On that first show, I gave my opinion on a certain Alan Shearer, who had scored twice on his Blackburn debut.
What has changed? The end of the goals round-up...
As you will see, Match of the Day in 1992 was a very different programme to the one it is now - we only showed highlights of one or two matches, and just the goals from the rest.
I got the presenter's job when Des Lynam left for ITV in 1999 and, when the BBC got the rights back in 2004, I thought it would make a real difference if we could show highlights of all the games.
It really worked and what happened then was people stopped complaining about their teams never being one of the main match edits - and started complaining about where they were in the running order.
Subsequently, that has become a bit of a battle, but most people agree with it most of the time - unless it is their team that are not on early enough.
In all the years of criticism on social media about the running order, I have never had anyone complaining about the treatment of a team different to the one that they support - and you get it about all of them!

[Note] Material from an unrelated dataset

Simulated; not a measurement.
{"formula": "Y2Pd3PtAl2", "space_group": "P3m1", "property": "optical response and colour of a metal", "method": {"name": "r²SCAN", "program": "dft", "known_error": "In our tests on 21 metals, its reflectance near 633 nm missed the measured one by 4 percentage points in the median, but by 19 to 28 in copper, TiN and AuAl₂, and in an earlier test by 38 in VN."}, "notes": ["The spectrum is that of independent particles, without local fields or spin–orbit coupling. The free electrons' damping isn't calculated, but taken as 0.1 eV. The transitions between bands are smeared by 0.1 eV, and their lifetimes, which would smooth peaks and dips, are left out.", "A reflectance is a flat surface's at normal incidence, and the colour is that of its mirror reflection in daylight. They and ε are means over polarisations. The film is free-standing and has that mean ε, and the sunlight is AM1.5G. The sphere is far smaller than the wavelength, and a value for a range is a mean over photon energy. The dip is the lowest clear local minimum from 390 to 750 nm, and its place is only rough.", "The lowest plasmon is taken as the first energy at which ε₁ rises through zero with an ε₂ under 2, or under 5 if that zero is sharp. The strongest peak of energy loss can lie far higher. Over 8 eV ε₁ often grazes zero, so the plasmon can be many eV wide, and another zero could have counted. Its energy hasn't been tested against measurement."], "values": {"unscreened_plasma_energy_of_free_electrons_eV": 4.85, "least_unscreened_plasma_energy_over_polarisations_eV": 3.76, "polarisation_of_plasmon_and_onset": "across c", "lowest_plasmon_eV": 12.96, "interband_onset_eV": null, "reflectance_percent": {"450 nm": 36, "550 nm": 48, "633 nm": 67, "650 nm": 68}, "permittivity_at_633_nm": {"ε1": -7.1, "ε2": 8.6}, "dip_in_reflectance": {"wavelength_nm": 490, "reflectance_percent": 33}, "interband_ε2": {"0.5 eV": 104, "0.75 eV": 45, "1 eV": 24, "1.25 eV": 16, "1.5 eV": 14, "2 eV": 7.9, "3 eV": 9.8, "5 eV": 5.9}, "plasmonic_quality_−ε1/ε2_at_633_nm": 0.82, "colour_CIELAB": {"L*": 76, "a*": 13, "b*": 16, "C*": 21}, "sunlight_absorbed_by_an_opaque_piece_percent": 36, "daylight_through_a_10_nm_film_percent": 50, "width_of_hyperbolic_range_eV": 0.0, "absorption_of_a_small_sphere_in_water_um2_per_um3": {"400 to 700 nm": 27, "700 to 1350 nm": 4.6}, "mean_interband_ε2_from_800_to_2500_nm": 34}, "structure": {"cell": {"a": 4.334, "c": 9.199}, "sites": [["Y", "1a", 0, 0, 0], ["Y", "1b", "1/3", "2/3", 0.4964], ["Pd", "1a", 0, 0, 0.3301], ["Pd", "1a", 0, 0, 0.6697], ["Pd", "1b", "1/3", "2/3", 0.8234], ["Pt", "1b", "1/3", "2/3", 0.1706], ["Al", "1c", "2/3", "1/3", 0.2402], ["Al", "1c", "2/3", "1/3", 0.7462]], "relaxed_in": "r²SCAN", "starting_structure": "a calculated one from the Open Quantum Materials Database"}, "ground_state": {"method": "r²SCAN", "program": "dft", "energy_above_hull_meV_per_atom": 13, "magnetic_order": "none"}, "notes_on_the_results": {"notes": ["The free electrons' plasma energy is 4.85 eV (5.3 across c and 3.8 along c). The plasmon is given for light polarised across c, where the crystal conducts best. That polarisation's ε₁ first rises through zero at 2.47 eV, but with an ε₂ of 5.8 that is too damped to count as a plasmon. The lowest zero that is sharp, or has little loss, is the plasmon at 12.96 eV.", "Up to 8 eV, the mean ε₂ of the transitions between bands has local peaks of 10 at 3.1 eV and 7.3 at 5.5 eV. For light polarised across c, the ε₂ of the transitions between bands is already over 1 at 0.3 eV, the lowest energy that is looked at, so no onset is given. A clear window, in which it stays under 1 just above the plasmon, is looked for only where the plasmon lies under 5 eV.", "At 633 nm, by axis, ε is −8.8 + 5.5i across c and −3.5 + 15i along c. Depending on the polarisation, it reflects 73% across c and 54% along c, a contrast of 19 points.", "Between 0.5 and 5 eV, a small sphere of it in water absorbs with its most prominent peak at 2.24 eV, where its cross-section for each volume is 41 μm² per μm³ and ε is −3.2 + 4.8i for the polarisation that absorbs most. By 5 eV that cross-section has risen further, to 57. The sphere's plasmon needs ε₁ near −3.5 and a small ε₂.", "From 5.66 eV to 7.58 eV, ε₁ is negative for one polarisation and positive for another, and that is the widest of several such stretches. But to count as hyperbolic it has to be larger in size than ε₂ in both, and no such range is 0.05 eV wide. Within that stretch it comes nearest at 5.92 eV, where ε is −2.2 + 6.3i across c and 1.4 + 4.5i along c."]}, "run_times": {"this_property": ["r²SCAN single point with independent-particle optics (8 atoms, 500 k-points, 126 bands, k·p interpolation between the k-points): 1.7 min on 4 vCPUs (AMD EPYC)."]}}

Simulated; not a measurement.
{"formula": "BaAuZn2P", "space_group": "I4mm", "property": "optical response and colour of a metal", "method": {"name": "r²SCAN", "program": "dft", "known_error": "In our tests on 21 metals, its reflectance near 633 nm missed the measured one by 4 percentage points in the median, but by 19 to 28 in copper, TiN and AuAl₂, and in an earlier test by 38 in VN."}, "notes": ["The spectrum is that of independent particles, without local fields or spin–orbit coupling. The free electrons' damping isn't calculated, but taken as 0.1 eV. The transitions between bands are smeared by 0.1 eV, and their lifetimes, which would smooth peaks and dips, are left out.", "A reflectance is a flat surface's at normal incidence, and the colour is that of its mirror reflection in daylight. They and ε are means over polarisations. The film is free-standing and has that mean ε, and the sunlight is AM1.5G. The sphere is far smaller than the wavelength, and a value for a range is a mean over photon energy.", "r²SCAN puts the filled d bands of Au too high, so any transitions from them begin too low, in a true metal by some tenths of an eV.", "The lowest plasmon is taken as the first energy at which ε₁ rises through zero with an ε₂ under 2, or under 5 if that zero is sharp. The strongest peak of energy loss can lie far higher. Over 8 eV ε₁ often grazes zero, so the plasmon can be many eV wide, and another zero could have counted. Its energy hasn't been tested against measurement."], "values": {"unscreened_plasma_energy_of_free_electrons_eV": 4.11, "least_unscreened_plasma_energy_over_polarisations_eV": 1.88, "polarisation_of_plasmon_and_onset": "across c", "lowest_plasmon_eV": 12.34, "interband_onset_eV": null, "reflectance_percent": {"450 nm": 44, "550 nm": 42, "633 nm": 42, "650 nm": 41}, "permittivity_at_633_nm": {"ε1": 12, "ε2": 16}, "interband_ε2": {"0.5 eV": 11, "0.75 eV": 10, "1 eV": 7.9, "1.25 eV": 6.2, "1.5 eV": 11, "2 eV": 16, "3 eV": 15, "5 eV": 6.4}, "colour_CIELAB": {"L*": 71, "a*": 1, "b*": -2, "C*": 2}, "sunlight_absorbed_by_an_opaque_piece_percent": 53, "daylight_through_a_10_nm_film_percent": 29, "width_of_hyperbolic_range_eV": 0.77, "absorption_of_a_small_sphere_in_water_um2_per_um3": {"400 to 700 nm": 12, "700 to 1350 nm": 10}, "mean_interband_ε2_from_800_to_2500_nm": 9.1}, "structure": {"cell": {"a": 4.353, "c": 11.256}, "sites": [["Ba", "2a", 0, 0, 0], ["Au", "2a", 0, 0, 0.3679], ["Zn", "4b", 0, 0.5, 0.2426], ["P", "2a", 0, 0, 0.6052]], "relaxed_in": "r²SCAN", "starting_structure": "a calculated one from the Open Quantum Materials Database"}, "ground_state": {"method": "r²SCAN", "program": "dft", "energy_above_hull_meV_per_atom": 79, "magnetic_order": "none"}, "notes_on_the_results": {"notes": ["The free electrons' plasma energy is 4.11 eV (4.9 across c and 1.9 along c). The plasmon is given for light polarised across c, where the crystal conducts best. That polarisation's ε₁ first rises through zero at 1.39 eV, but with an ε₂ of 5.1 that is too damped to count as a plasmon. The lowest zero that is sharp, or has little loss, is the plasmon at 12.34 eV.", "Up to 8 eV, the mean ε₂ of the transitions between bands has local peaks of 13 at 0.6 eV and 16 at 2.8 eV. For light polarised across c, the ε₂ of the transitions between bands is already over 1 at 0.3 eV, the lowest energy that is looked at, so no onset is given. A clear window, in which it stays under 1 just above the plasmon, is looked for only where the plasmon lies under 5 eV.", "At 633 nm, by axis, ε is 8.4 + 9.9i across c and 19 + 28i along c. Depending on the polarisation, it reflects 36% across c and 54% along c, a contrast of 18 points.", "Between 0.5 and 5 eV, a small sphere of it in water absorbs with its most prominent peak at 1.27 eV, where its cross-section for each volume is 18 μm² per μm³ and ε is −3.1 + 5.2i for the polarisation that absorbs most. By 5 eV that cross-section has risen further, to 80. The sphere's plasmon needs ε₁ near −3.5 and a small ε₂.", "From 0.42 eV to 1.19 eV the crystal is hyperbolic: ε₁ is negative for one polarisation and positive for another, and in both larger in size than ε₂. The loss matters least at 0.47 eV, where ε is −79 + 36i across c and 12 + 5.0i along c. Its lower end is set by the positive ε₁, and just beyond it ε is 6.3 + 6.6i along c. Its upper end is set by the negative ε₁, and just beyond it ε is −5.3 + 5.5i across c."]}, "run_times": {"this_property": ["r²SCAN single point with independent-particle optics (5 atoms, 576 k-points, 66 bands, k·p interpolation between the k-points): 44 s on 4 vCPUs (AMD EPYC)."]}}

The discussion about it on Twitter has actually become quite fun in many ways, though. It is just part of the show now and another way it has evolved.
Getting the balance right
What has not changed since 1992 is what makes the show so special: the mix of audience that we get on a Saturday night.
We have to be very mindful of that. Sometimes the absolute football anoraks will want more analysis but the people that just get their little football fix from Match of the Day want the action - so you have got to strike a balance somewhere in the middle.
Over the years, I think we have found the balance that placates most people, which ultimately is what you want. The audience figures reflect the fact we have got it about right.
Almost five million people watched the first Match of the Day of the season on Saturday night, which is an astoundingly high figure, despite it starting later than scheduled.
It is clearly still very much part of the staple diet of football fans in this country, despite how much the Premier League has changed in the past 25 years, along with the way people watch their football.
Looking forward - an important role to play
In many ways Match of the Day is remarkable. It bucks the trends for all other sports shows because, these days, where everyone has the information at their fingertips, highlights shows generally do not really work.
For some reason, even in this modern era, Match of the Day still does.
It is a good watch and don't forget it is an important aspect of the Premier League that it has something on terrestrial television.
Half the country do not have Sky or BT so Match of the Day gives them their weekly fix of football. I think it is important for the Premier League that everyone can watch it - and I think they understand that too.
Gary Lineker was speaking to BBC Sport's Chris Bevan.